According to the text on entrepreneurship and economic growth, whose definition of entrepreneurial activities has been adopted?

* _Given text_:
_____

The other frequently aired suggestion revolves around promoting innovation. According to this line of research, promoting innovation creates a comfortable platform for the generation of opportunity entrepreneurs who will make a meaningful contribution to economic growth (Aubry et al. 2015). In support of this claim, some suggest rechanneling entrepreneurship support programmes from necessity entrepreneurs to high-growth potential firms (Shane 2009) and encouraging policymakers to give due care to activities that help improve the quality of entrepreneurship and the emergence of ventures with strong growth prospects (Bruton et al. 2015; Koster & Rai 2008).

In addition to the roles that governments could play, extant research also stresses the part played by existing entrepreneurial firms. The latter must be an integral part of the transformation endeavour and they must assume a leadership role (Aubry et al. 2015). It is suggested that private firms must be prepared to develop the capabilities that would allow them to differentiate their offerings and focus on strategic leadership that could help them build the competencies and resources necessary to compete and respond to the changes that the transformation brings (González-Corzo 2015).

Generally, researchers call for well thought out and controlled government interventions in order to create a conducive entrepreneurial ecosystem (Fuerlinger, Fandl & Funke 2015) accompanied by a reallocation of capital and promotion of innovation (Bradley et al. 2012), careful management of money supply and interest rates (Galindo & Méndez 2014) and revisiting of regulatory requirements (Gupta et al. 2014) as well as readjusting economic structure from one that places emphasis on efficiency and scope to one that appreciates effectiveness (Baptista & Thurik 2007).

Measurements and operationalising key terms
Entrepreneurial activities

We have adopted the GEM definition. Global Entrepreneurship Monitor defines entrepreneurial activities as:

… an output of the interactions of an individual’s perception of an opportunity and capacity (motivation and skills) to act upon this and the distinct condition of the respective environment in which the individual is located. (Singer et al. 2015:20)

From the above definition, we can identify three major building blocks. The first one is the perception of opportunity, the second one is (having) the capacity and the last one is the environment in which the entrepreneur operates. Seamless integration of the three aspects of entrepreneurial activities could help develop an entrepreneurial atmosphere that is able to contribute effectively to the advancement of economies. As Morrison, Breen and Ali (2003) have argued, creating a growing small business requires a balanced alignment of the entrepreneur’s intention, the abilities of the business and an opportunity environment.

_____

* _Given entries_:
Relaxed structures: Li2TaNbO6

A uniaxial stress strained Li2TaNbO6 along [1-100]. Positive strain is tensile. The atoms and the rest of the lattice relaxed, so that the only stress is the imposed one.

Li2TaNbO6 (R3), +1.5% uniaxial strain along [1-100], relaxed in PBEsol (VASP):
10
Lattice="-1.5062 -4.5818 -2.5625 3.0101 -4.5809 -0.0003 -1.5061 -4.5814 2.5617" pbc="T T T"
O 0.228 -7.811 -1.641
O -1.273 -5.522 -0.93
O 1.468 -5.526 -0.626
Li 0.002 -10.785 -0.007
Ta -0.017 -6.876 0.008
Nb 2.994 -4.594 -0.01
Li -0.001 -3.866 0.007
O -1.549 -7.815 0.632
O 1.331 -7.8 1.01
O -0.182 -5.51 1.553

Li2TaNbO6 (R3), +3% uniaxial strain along [1-100], relaxed in PBEsol (VASP):
10
Lattice="-1.531 -4.5678 -2.5559 3.0523 -4.5645 -0.0002 -1.5305 -4.5672 2.5547" pbc="T T T"
O 0.244 -7.791 -1.631
O -1.278 -5.51 -0.935
O 1.497 -5.516 -0.617
Li -0.002 -10.745 -0.013
Ta -0.036 -6.856 0.017
Nb 3.018 -4.58 -0.019
Li -0.005 -3.845 0.013
O -1.565 -7.797 0.623
O 1.336 -7.766 1.014
O -0.197 -5.483 1.542

Li2TaNbO6 (R3), +4.5% uniaxial strain along [1-100], relaxed in PBEsol (VASP):
10
Lattice="-1.5573 -4.5558 -2.5498 3.093 -4.5488 -0.0001 -1.5562 -4.555 2.5477" pbc="T T T"
O 0.258 -7.773 -1.62
O -1.285 -5.501 -0.942
O 1.526 -5.506 -0.611
Li -0.011 -10.71 -0.018
Ta -0.058 -6.838 0.026
Nb 3.041 -4.567 -0.029
Li -0.012 -3.827 0.02
O -1.582 -7.781 0.616
O 1.339 -7.734 1.019
O -0.214 -5.458 1.529

Li2TaNbO6 (R3), +4.5% uniaxial strain along [1-100], other dimensions held, relaxed in PBEsol (VASP):
10
Lattice="-1.5499 -4.5963 -2.569 3.0999 -4.5963 0 -1.5499 -4.5963 2.569" pbc="T T T"
O 0.281 -7.844 -1.618
O -1.262 -5.548 -0.963
O 1.533 -5.554 -0.597
Li 0.007 -10.829 -0.008
Ta -0.039 -6.902 0.022
Nb 3.057 -4.614 -0.023
Li -0.006 -3.873 0.013
O -1.572 -7.844 0.605
O 1.33 -7.807 1.038
O -0.229 -5.507 1.53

_____

* _Response area_:
The Global Entrepreneurship Monitor (GEM) definition.